It’s useful to bring back the sample data which generate figure 3.1 at this point in order to verify these claims:

#OUT>       y y_hat error
#OUT> 1  2.09  2.57 -0.48
#OUT> 2  2.79  3.41 -0.62
#OUT> 3  6.49  4.25  2.24
#OUT> 4  1.71  5.10 -3.39
#OUT> 5  9.89  5.94  3.95
#OUT> 6  7.62  6.78  0.83
#OUT> 7  4.86  7.63 -2.77
#OUT> 8  7.38  8.47 -1.09
#OUT> 9 10.63  9.31  1.32

Let’s check that these claims are true in this sample of data. We want that

The average of \(\hat{y}_i\) to be the same as the mean of \(y\)
The average of the errors should be zero.
Prediction and errors should be uncorrelated.

# 1.
all.equal(mean(ss$error), 0)

#OUT> [1] TRUE

# 2.
all.equal(mean(ss$y_hat), mean(ss$y))

#OUT> [1] TRUE

# 3.
all.equal(cov(ss$error,ss$y_hat), 0)

#OUT> [1] TRUE

So indeed we can confirm this result with our test dataset. Great!

3.4 Correlation, Covariance and Linearity

It is important to keep in mind that Correlation and Covariance relate to a linear relationship between x and y. Given how the regression line is estimated by OLS (see just above), you can see that the regression line inherits this property from the Covariance. A famous exercise by Francis Anscombe (1973) illustrates this by constructing 4 different datasets which all have identical linear statistics: mean, variance, correlation and regression line are identical. However, the usefulness of the statistics to describe the relationship in the data is not clear.

The important lesson from this example is the following:

Always visually inspect your data, and don’t rely exclusively on summary statistics like mean, variance, correlation and regression line. All of those assume a linear relationship between the variables in your data.

The mission of Anscombe has been continued recently. As a result of this we can have a look at the datasauRus package, which pursues Anscbombe’s idea through a multitude of funny data sets, all with the same linear statistics. Don’t just compute the covariance, or you might actually end up looking at a Dinosaur! What? Type this to find out:

launchApp("datasaurus")
aboutApp("datasaurus")

3.4.1 Non-Linear Relationships in Data

Suppose our data now looks like this:

Putting our previous best line defined in equation (3.3) as \(y = b_0 + b_1 x + e\), we get something like this:

Figure 3.3: Best line with non-linear data?

________________________________________

Please answer these from the text on regression, correlation and covariance:
1. In the sample data, what is the value of y in row 5?
2. How many datasets did Francis Anscombe construct in his 1973 exercise?
3. Which package is said to pursue Anscombe's idea through a multitude of funny data sets?

________________________________________

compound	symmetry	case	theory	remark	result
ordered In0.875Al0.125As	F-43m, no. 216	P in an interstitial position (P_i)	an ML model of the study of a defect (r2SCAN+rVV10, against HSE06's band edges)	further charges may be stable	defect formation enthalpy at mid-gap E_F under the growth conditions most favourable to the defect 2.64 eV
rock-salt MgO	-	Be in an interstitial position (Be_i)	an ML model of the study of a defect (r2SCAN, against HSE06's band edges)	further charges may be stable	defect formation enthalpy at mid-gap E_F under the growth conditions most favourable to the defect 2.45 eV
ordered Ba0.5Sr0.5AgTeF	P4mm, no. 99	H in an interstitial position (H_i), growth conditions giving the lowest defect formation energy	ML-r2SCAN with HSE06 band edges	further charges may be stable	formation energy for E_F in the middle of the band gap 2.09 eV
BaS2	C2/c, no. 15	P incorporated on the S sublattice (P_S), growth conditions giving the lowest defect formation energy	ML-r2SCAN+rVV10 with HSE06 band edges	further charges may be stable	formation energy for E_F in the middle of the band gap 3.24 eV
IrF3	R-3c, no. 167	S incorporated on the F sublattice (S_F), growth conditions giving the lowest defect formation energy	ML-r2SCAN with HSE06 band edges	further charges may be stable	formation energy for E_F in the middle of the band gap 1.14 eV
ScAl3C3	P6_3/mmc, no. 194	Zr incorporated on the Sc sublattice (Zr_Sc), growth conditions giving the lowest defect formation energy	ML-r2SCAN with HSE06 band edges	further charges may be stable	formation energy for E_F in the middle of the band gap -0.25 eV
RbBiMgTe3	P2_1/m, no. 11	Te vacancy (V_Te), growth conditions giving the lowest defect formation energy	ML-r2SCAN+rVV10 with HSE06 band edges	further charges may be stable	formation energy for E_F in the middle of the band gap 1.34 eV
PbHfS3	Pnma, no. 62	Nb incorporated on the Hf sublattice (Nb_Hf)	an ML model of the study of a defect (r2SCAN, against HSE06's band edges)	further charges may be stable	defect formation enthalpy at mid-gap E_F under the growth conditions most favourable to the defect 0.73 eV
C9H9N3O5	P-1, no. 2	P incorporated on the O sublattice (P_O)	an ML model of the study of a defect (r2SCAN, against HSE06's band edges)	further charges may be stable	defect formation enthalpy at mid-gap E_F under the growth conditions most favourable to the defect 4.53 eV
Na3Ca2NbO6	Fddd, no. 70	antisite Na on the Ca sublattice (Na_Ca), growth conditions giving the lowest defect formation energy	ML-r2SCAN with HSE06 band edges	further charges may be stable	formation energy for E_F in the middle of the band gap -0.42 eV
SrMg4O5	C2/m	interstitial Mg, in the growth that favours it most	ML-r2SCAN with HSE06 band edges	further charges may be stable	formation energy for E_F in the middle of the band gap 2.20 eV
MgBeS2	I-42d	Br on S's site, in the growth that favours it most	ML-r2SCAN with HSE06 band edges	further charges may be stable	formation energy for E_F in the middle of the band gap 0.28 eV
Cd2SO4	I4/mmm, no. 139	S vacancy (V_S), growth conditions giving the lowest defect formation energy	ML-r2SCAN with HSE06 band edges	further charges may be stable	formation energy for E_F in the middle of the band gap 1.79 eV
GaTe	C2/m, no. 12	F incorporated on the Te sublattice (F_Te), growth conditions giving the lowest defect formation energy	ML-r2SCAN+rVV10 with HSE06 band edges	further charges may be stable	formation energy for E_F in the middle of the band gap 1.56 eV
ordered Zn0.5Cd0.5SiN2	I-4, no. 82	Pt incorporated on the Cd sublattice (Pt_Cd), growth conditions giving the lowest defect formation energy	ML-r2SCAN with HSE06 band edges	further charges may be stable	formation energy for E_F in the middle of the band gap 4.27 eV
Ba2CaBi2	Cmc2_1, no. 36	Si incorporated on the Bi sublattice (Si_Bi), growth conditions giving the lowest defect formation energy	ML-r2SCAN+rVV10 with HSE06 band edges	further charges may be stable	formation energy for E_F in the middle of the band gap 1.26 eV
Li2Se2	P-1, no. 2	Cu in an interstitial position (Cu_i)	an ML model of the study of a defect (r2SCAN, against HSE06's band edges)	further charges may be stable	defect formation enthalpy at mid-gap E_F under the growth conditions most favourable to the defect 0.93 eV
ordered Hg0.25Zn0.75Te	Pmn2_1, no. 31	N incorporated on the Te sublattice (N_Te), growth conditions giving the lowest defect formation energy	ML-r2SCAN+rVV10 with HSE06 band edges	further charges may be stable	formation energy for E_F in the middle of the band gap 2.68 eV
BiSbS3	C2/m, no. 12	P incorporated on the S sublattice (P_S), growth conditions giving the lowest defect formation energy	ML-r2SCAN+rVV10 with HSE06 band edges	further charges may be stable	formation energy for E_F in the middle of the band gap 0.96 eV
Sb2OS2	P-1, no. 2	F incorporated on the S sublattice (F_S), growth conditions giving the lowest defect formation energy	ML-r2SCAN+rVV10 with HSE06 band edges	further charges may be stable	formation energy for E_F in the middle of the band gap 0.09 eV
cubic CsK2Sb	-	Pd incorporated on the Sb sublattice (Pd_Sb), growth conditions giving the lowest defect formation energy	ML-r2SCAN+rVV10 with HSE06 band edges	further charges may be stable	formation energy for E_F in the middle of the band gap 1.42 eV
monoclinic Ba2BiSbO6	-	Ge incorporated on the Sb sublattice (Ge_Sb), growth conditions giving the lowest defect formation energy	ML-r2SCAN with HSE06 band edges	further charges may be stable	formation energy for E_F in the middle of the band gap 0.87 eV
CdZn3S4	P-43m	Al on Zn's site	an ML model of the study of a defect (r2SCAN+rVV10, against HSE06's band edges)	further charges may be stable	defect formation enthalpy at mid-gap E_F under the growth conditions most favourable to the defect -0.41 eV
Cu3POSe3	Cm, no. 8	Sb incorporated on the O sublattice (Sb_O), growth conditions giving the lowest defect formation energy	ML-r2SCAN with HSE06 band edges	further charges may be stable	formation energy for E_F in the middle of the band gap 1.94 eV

________________________________________

Finished exercise ▸
1. 9.89
2. 4
3. The datasauRus package